Results of lens calibration will be discussed in Section 3.1.

2.5Perspective Distortion Correction

To obtain a composited multi-spectral image from the four bands (GRE, NIR, RED and REG) a process based on the Computer Vision Toolbox of Matlab has been carried out. Figure 9 shows the scheme of the perspective distortion correction addressed in this work. In this process, raw images of the sunflower crop have been automatically corrected for distortion employing the “undistortImage” function of the Computer Vision Toolbox and the intrinsic parameters of each lens (computed in Section 2.4.1). The rectification process has been performed detecting four reference points (the inner corners) in the frames placed on the photographs and performing a homography to bring them to the main plane. A homography consists of a projective transformation (Goshtasby, 1986, 1988) using the “fitgeotrans” function of the Computer Vision Toolbox.

Fig. 9

Scheme of the steps of perspective distortion correction and multi-spectral image composition.

Scheme of the steps of perspective distortion correction and multi-spectral image composition.

2.6Multi-Spectral Image Composition

After correction of lens and perspective distortions, images in each band may be different in size due to errors inherent in the correction processes: error when selecting the vertices of the frame, error in the correction of lens distortions, and error in the correction of perspective. In addition, the co-registration process also involves the commission of an error that accumulates to the previous ones. Image co-registration has been carried out setting as reference the band of the greatest resolution image. Through an affine transformation, the Toolbox of Matlab makes the co-registration of the rest of the bands by fitting every frame vertex to its equivalent in the reference band. The composed multi-spectral images are the inputs of the classification process.

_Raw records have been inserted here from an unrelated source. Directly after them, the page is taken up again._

# Machine-learning estimates for known or invented materials (not first-principles results)

Crystal	Symmetry	Case	Theory	Remark	Result
Fe31O48(10-14) surface	R3, rhombohedral	-	an ML model of the study of adsorption in HSE06+D4 (starting from r2SCAN+rVV10's structures)	-	ΔE_ads of O (HSE06-D4) 2.11 eV
ZrO2 with an AlLu overlayer, interfacial oxygen 2 nm⁻²	-	-	ML-r²SCAN	a learned potential made the glass	W_sep (unrelaxed) 4.11 J/m2
NaCuSi6As6	P-1	-	ML-r²SCAN	-	predicted electronic band gap 1.08 eV
amorphous (Al2O3)0.287(SiO2)0.471(Y2O3)0.184(TiO2)0.059	-	-	an ML model of a learned potential	-	ρ 3.32 g cm⁻³
I-42d SiO2(100) on P63/mmc BaAgP(0001)	-	-	ML-r2SCAN+rVV10 with HSE06 band edges	-	VBM of the film relative to the substrate -5.74 eV
NbAuZnAl	Pmmm	-	ML-r²SCAN	-	modulus of rigidity (G) 75 GPa
DyCu2Al5(1 0 0) surface	Immm, orthorhombic	-	an ML model of the study of adsorption in HSE06 (starting from r2SCAN's structures)	-	HSE06 ΔE_ads(O) -2.01 eV
CaNi(SbO4)2	P-1, triclinic	-	ML-r2SCAN+U	-	effective mass of electrons 4.4 mₑ
Mg2Zn2Co7Ni5Pt2	C2/c, monoclinic	-	ML-r²SCAN	-	ω_p 4.25 eV
Mg3CdAg2GeSe7	P1, triclinic	Ag vacancy defect (Vac_Ag), optimal growth conditions for forming the defect	ML-r2SCAN with HSE06 band edges	further charges may be stable	energy of defect formation with the Fermi level at the gap centre 0.43 eV
Sr2Ti2Tc2Ni2Pb(0 1 -1) surface	P1, triclinic	-	ML-r²SCAN	-	E_surf 1.00 J/m2
Cs2LiAlAsP	P2_1/c, monoclinic	Li/As site exchange, charge: 0	ML-r²SCAN	-	energy cost of swapping two nearby atoms 2.04 eV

Figure 10 shows the whole band-to-band co-registration process for the composition of a multi-spectral image from the raw images of the sunflower crop. Concretely, the NIR band is taken as an example. Figure 10(d) is an RGB representation of the three most representative bands (GRE, NIR and RED). These RGB images will be the input for the Deep Learning methods explained in Section 2.8.

Fig. 10

(a) Raw photograph in the NIR band for sample 38; (b) NIR band of sample 38 after lens distortion correction; (c) NIR band after perspective correction taking as reference the four inner corners of the frame; and (d) RGB representation of three overlapping bands (GRE, NIR and RED).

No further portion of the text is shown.